**What the task asks**:
Copy each line of the data below, character for character.

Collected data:
Relaxed structures: MoSSe

The amount of Cl in MoSSe was varied, by putting it in place of one Se atom in cells of 36, 21 and 12 atoms. In each cell the atoms and the lattice relaxed.

MoSSe (R3m), relaxed in LDA (CP2K):
{"group": "R3m", "cell": {"a": 3.2, "c": 18.371}, "sites": [["Mo", "3a", 0, 0, 0.0027], ["S", "3a", 0, 0, 0.7518], ["Se", "3a", 0, 0, 0.5769]]}

Cl substituting for Se in MoSSe (R3m), 8.33% Cl, relaxed in PBE+D3(BJ) (VASP):
36
Lattice="-4.8084 4.6266 -6.1327 -4.8084 -4.6266 6.1327 4.8084 6.4818 6.1361" pbc="T T T"
Se -3.202 3.701 -1.672
Se -1.602 6.482 -1.669
Mo -6.413 -0.002 0.039
Mo -3.204 -0.002 0.039
Mo -4.808 2.772 0.044
Mo 0 0.027 0.05
Mo -1.603 2.774 0.056
Mo -3.191 5.544 0.057
Mo 0 5.557 0.059
Mo -1.606 8.33 0.053
S -8.001 0.936 1.581
S -4.808 0.916 1.574
S -1.616 0.936 1.581
S -6.416 3.685 1.584
S -3.201 3.685 1.584
S 0 3.701 1.586
S -1.591 6.483 1.59
S 0 9.27 1.577
Cl -4.808 -0.918 4.537
Se -1.606 -0.926 4.461
Se 0 1.844 4.472
Se -3.207 1.855 4.463
Se -4.808 4.644 4.471
Se -1.604 4.625 4.456
Se 1.604 4.625 4.456
Se -3.203 7.413 4.456
Se 0 7.405 4.455
Se 3.203 7.413 4.456
Mo -3.205 -1.852 6.188
Mo -1.618 0.918 6.19
Mo -3.203 3.703 6.186
Mo 0 3.708 6.182
S 0 1.849 7.709
S -3.217 1.856 7.722
S -1.6 4.635 7.715
S 1.6 4.635 7.715

Cl substituting for Se in MoSSe (R3m), 8.33% Cl, relaxed in LDA (CP2K):
36
Lattice="-4.7825 4.6015 -6.118 -4.7825 -4.6015 6.118 4.7825 6.4475 6.1221" pbc="T T T"
Se -3.183 3.681 -1.659
Se -1.592 6.446 -1.657
Mo -6.378 -0.002 0.038
Mo -3.187 -0.002 0.038
Mo 0 0.027 0.049
Mo -4.783 2.757 0.043
Mo -1.593 2.761 0.055
Mo -3.173 5.514 0.057
Mo 0 5.525 0.059
Mo -1.597 8.285 0.053
S -7.958 0.93 1.569
S -4.783 0.911 1.562
S -1.607 0.93 1.569
S -6.381 3.666 1.572
S -3.184 3.666 1.572
S 0 3.681 1.577
S -1.584 6.447 1.578
S 0 9.22 1.565
Cl -4.783 -0.913 4.543
Se -1.599 -0.92 4.459
Se -3.191 1.844 4.461
Se 0 1.834 4.471
Se -4.783 4.62 4.469
Se -1.596 4.601 4.454
Se 1.596 4.601 4.454
Se -3.187 7.376 4.454
Se 0 7.366 4.453
Se 3.187 7.376 4.454
Mo -3.189 -1.841 6.173
Mo -1.609 0.913 6.175
Mo -3.185 3.683 6.171
Mo 0 3.689 6.166
S -3.199 1.846 7.696
S 0 1.84 7.682
S -1.591 4.611 7.689
S 1.591 4.611 7.689

Cl substituting for Se in MoSSe (R3m), 14.3% Cl, relaxed in PBE+D3(BJ) (VASP):
{"group": "R3", "cell": {"a": 8.463, "c": 18.431}, "sites": [["Cl", "3a", 0, 0, 0.5648], ["Mo", "3a", 0, 0, 0.1407], ["Mo", "9b", 0.0456, 0.8072, 0.8068], ["Mo", "9b", 0.1438, 0.431, 0.1398], ["S", "3a", 0, 0, 0.3892], ["S", "9b", 0.0502, 0.8114, 0.0572], ["S", "9b", 0.1412, 0.4286, 0.3903], ["Se", "9b", 0.0491, 0.8098, 0.234], ["Se", "9b", 0.1422, 0.4296, 0.5672]]}

Cl substituting for Se in MoSSe (R3m), 14.3% Cl, relaxed in LDA (CP2K):
{"group": "R3", "cell": {"a": 8.416, "c": 18.372}, "sites": [["Cl", "3a", 0, 0, 0.9926], ["Mo", "3a", 0, 0, 0.5693], ["Mo", "9b", 0.0457, 0.8073, 0.2355], ["Mo", "9b", 0.144, 0.4312, 0.5684], ["S", "3a", 0, 0, 0.818], ["S", "9b", 0.0501, 0.8113, 0.4862], ["S", "9b", 0.1415, 0.4288, 0.8193], ["Se", "9b", 0.0493, 0.8098, 0.6622], ["Se", "9b", 0.1422, 0.4294, 0.9955]]}

Cl substituting for Se in MoSSe (R3m), 25% Cl, relaxed in PBE+D3(BJ) (VASP):
{"group": "R3m", "cell": {"a": 6.374, "c": 18.462}, "sites": [["Cl", "3a", 0, 0, 0.4246], ["Mo", "3a", 0, 0, 0.9967], ["Mo", "9b", 0.0087, 0.5044, 0.9972], ["S", "3a", 0, 0, 0.245], ["S", "9b", 0.0059, 0.503, 0.248], ["Se", "9b", 0.1671, 0.3341, 0.7576]]}

Cl substituting for Se in MoSSe (R3m), 25% Cl, relaxed in r2SCAN+rVV10 (VASP):
{"group": "R3m", "cell": {"a": 6.429, "c": 18.981}, "sites": [["Cl", "3a", 0, 0, 0.5771], ["Mo", "3a", 0, 0, 0.0031], ["Mo", "9b", 0.172, 0.3441, 0.3359], ["S", "3a", 0, 0, 0.7524], ["S", "9b", 0.17, 0.3399, 0.0822], ["Se", "9b", 0.0007, 0.5003, 0.5794]]}

Cl substituting for Se in MoSSe (R3m), 25% Cl, relaxed in LDA (CP2K):
{"group": "R3m", "cell": {"a": 6.336, "c": 18.366}, "sites": [["Cl", "3a", 0, 0, 0.4241], ["Mo", "3a", 0, 0, 0.9967], ["Mo", "9b", 0.0093, 0.5046, 0.9973], ["S", "3a", 0, 0, 0.2451], ["S", "9b", 0.0059, 0.5029, 0.2482], ["Se", "9b", 0.1671, 0.3343, 0.7574]]}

**Exercise response**:
Relaxed structures: MoSSe

The amount of Cl in MoSSe was varied, by putting it in place of one Se atom in cells of 36, 21 and 12 atoms. In each cell the atoms and the lattice relaxed.

MoSSe (R3m), relaxed in LDA (CP2K):
{"group": "R3m", "cell": {"a": 3.2, "c": 18.371}, "sites": [["Mo", "3a", 0, 0, 0.0027], ["S", "3a", 0, 0, 0.7518], ["Se", "3a", 0, 0, 0.5769]]}

Cl substituting for Se in MoSSe (R3m), 8.33% Cl, relaxed in PBE+D3(BJ) (VASP):
36
Lattice="-4.8084 4.6266 -6.1327 -4.8084 -4.6266 6.1327 4.8084 6.4818 6.1361" pbc="T T T"
Se -3.202 3.701 -1.672
Se -1.602 6.482 -1.669
Mo -6.413 -0.002 0.039
Mo -3.204 -0.002 0.039
Mo -4.808 2.772 0.044
Mo 0 0.027 0.05
Mo -1.603 2.774 0.056
Mo -3.191 5.544 0.057
Mo 0 5.557 0.059
Mo -1.606 8.33 0.053
S -8.001 0.936 1.581
S -4.808 0.916 1.574
S -1.616 0.936 1.581
S -6.416 3.685 1.584
S -3.201 3.685 1.584
S 0 3.701 1.586
S -1.591 6.483 1.59
S 0 9.27 1.577
Cl -4.808 -0.918 4.537
Se -1.606 -0.926 4.461
Se 0 1.844 4.472
Se -3.207 1.855 4.463
Se -4.808 4.644 4.471
Se -1.604 4.625 4.456
Se 1.604 4.625 4.456
Se -3.203 7.413 4.456
Se 0 7.405 4.455
Se 3.203 7.413 4.456
Mo -3.205 -1.852 6.188
Mo -1.618 0.918 6.19
Mo -3.203 3.703 6.186
Mo 0 3.708 6.182
S 0 1.849 7.709
S -3.217 1.856 7.722
S -1.6 4.635 7.715
S 1.6 4.635 7.715

Cl substituting for Se in MoSSe (R3m), 8.33% Cl, relaxed in LDA (CP2K):
36
Lattice="-4.7825 4.6015 -6.118 -4.7825 -4.6015 6.118 4.7825 6.4475 6.1221" pbc="T T T"
Se -3.183 3.681 -1.659
Se -1.592 6.446 -1.657
Mo -6.378 -0.002 0.038
Mo -3.187 -0.002 0.038
Mo 0 0.027 0.049
Mo -4.783 2.757 0.043
Mo -1.593 2.761 0.055
Mo -3.173 5.514 0.057
Mo 0 5.525 0.059
Mo -1.597 8.285 0.053
S -7.958 0.93 1.569
S -4.783 0.911 1.562
S -1.607 0.93 1.569
S -6.381 3.666 1.572
S -3.184 3.666 1.572
S 0 3.681 1.577
S -1.584 6.447 1.578
S 0 9.22 1.565
Cl -4.783 -0.913 4.543
Se -1.599 -0.92 4.459
Se -3.191 1.844 4.461
Se 0 1.834 4.471
Se -4.783 4.62 4.469
Se -1.596 4.601 4.454
Se 1.596 4.601 4.454
Se -3.187 7.376 4.454
Se 0 7.366 4.453
Se 3.187 7.376 4.454
Mo -3.189 -1.841 6.173
Mo -1.609 0.913 6.175
Mo -3.185 3.683 6.171
Mo 0 3.689 6.166
S -3.199 1.846 7.696
S 0 1.84 7.682
S -1.591 4.611 7.689
S 1.591 4.611 7.689

Cl substituting for Se in MoSSe (R3m), 14.3% Cl, relaxed in PBE+D3(BJ) (VASP):
{"group": "R3", "cell": {"a": 8.463, "c": 18.431}, "sites": [["Cl", "3a", 0, 0, 0.5648], ["Mo", "3a", 0, 0, 0.1407], ["Mo", "9b", 0.0456, 0.8072, 0.8068], ["Mo", "9b", 0.1438, 0.431, 0.1398], ["S", "3a", 0, 0, 0.3892], ["S", "9b", 0.0502, 0.8114, 0.0572], ["S", "9b", 0.1412, 0.4286, 0.3903], ["Se", "9b", 0.0491, 0.8098, 0.234], ["Se", "9b", 0.1422, 0.4296, 0.5672]]}

Cl substituting for Se in MoSSe (R3m), 14.3% Cl, relaxed in LDA (CP2K):
{"group": "R3", "cell": {"a": 8.416, "c": 18.372}, "sites": [["Cl", "3a", 0, 0, 0.9926], ["Mo", "3a", 0, 0, 0.5693], ["Mo", "9b", 0.0457, 0.8073, 0.2355], ["Mo", "9b", 0.144, 0.4312, 0.5684], ["S", "3a", 0, 0, 0.818], ["S", "9b", 0.0501, 0.8113, 0.4862], ["S", "9b", 0.1415, 0.4288, 0.8193], ["Se", "9b", 0.0493, 0.8098, 0.6622], ["Se", "9b", 0.1422, 0.4294, 0.9955]]}

Cl substituting for Se in MoSSe (R3m), 25% Cl, relaxed in PBE+D3(BJ) (VASP):
{"group": "R3m", "cell": {"a": 6.374, "c": 18.462}, "sites": [["Cl", "3a", 0, 0, 0.4246], ["Mo", "3a", 0, 0, 0.9967], ["Mo", "9b", 0.0087, 0.5044, 0.9972], ["S", "3a", 0, 0, 0.245], ["S", "9b", 0.0059, 0.503, 0.248], ["Se", "9b", 0.1671, 0.3341, 0.7576]]}

Cl substituting for Se in MoSSe (R3m), 25% Cl, relaxed in r2SCAN+rVV10 (VASP):
{"group": "R3m", "cell": {"a": 6.429, "c": 18.981}, "sites": [["Cl", "3a", 0, 0, 0.5771], ["Mo", "3a", 0, 0, 0.0031], ["Mo", "9b", 0.172, 0.3441, 0.3359], ["S", "3a", 0, 0, 0.7524], ["S", "9b", 0.17, 0.3399, 0.0822], ["Se", "9b", 0.0007, 0.5003, 0.5794]]}

Cl substituting for Se in MoSSe (R3m), 25% Cl, relaxed in LDA (CP2K):
{"group": "R3m", "cell": {"a": 6.336, "c": 18.366}, "sites": [["Cl", "3a", 0, 0, 0.4241], ["Mo", "3a", 0, 0, 0.9967], ["Mo", "9b", 0.0093, 0.5046, 0.9973], ["S", "3a", 0, 0, 0.2451], ["S", "9b", 0.0059, 0.5029, 0.2482], ["Se", "9b", 0.1671, 0.3343, 0.7574]]}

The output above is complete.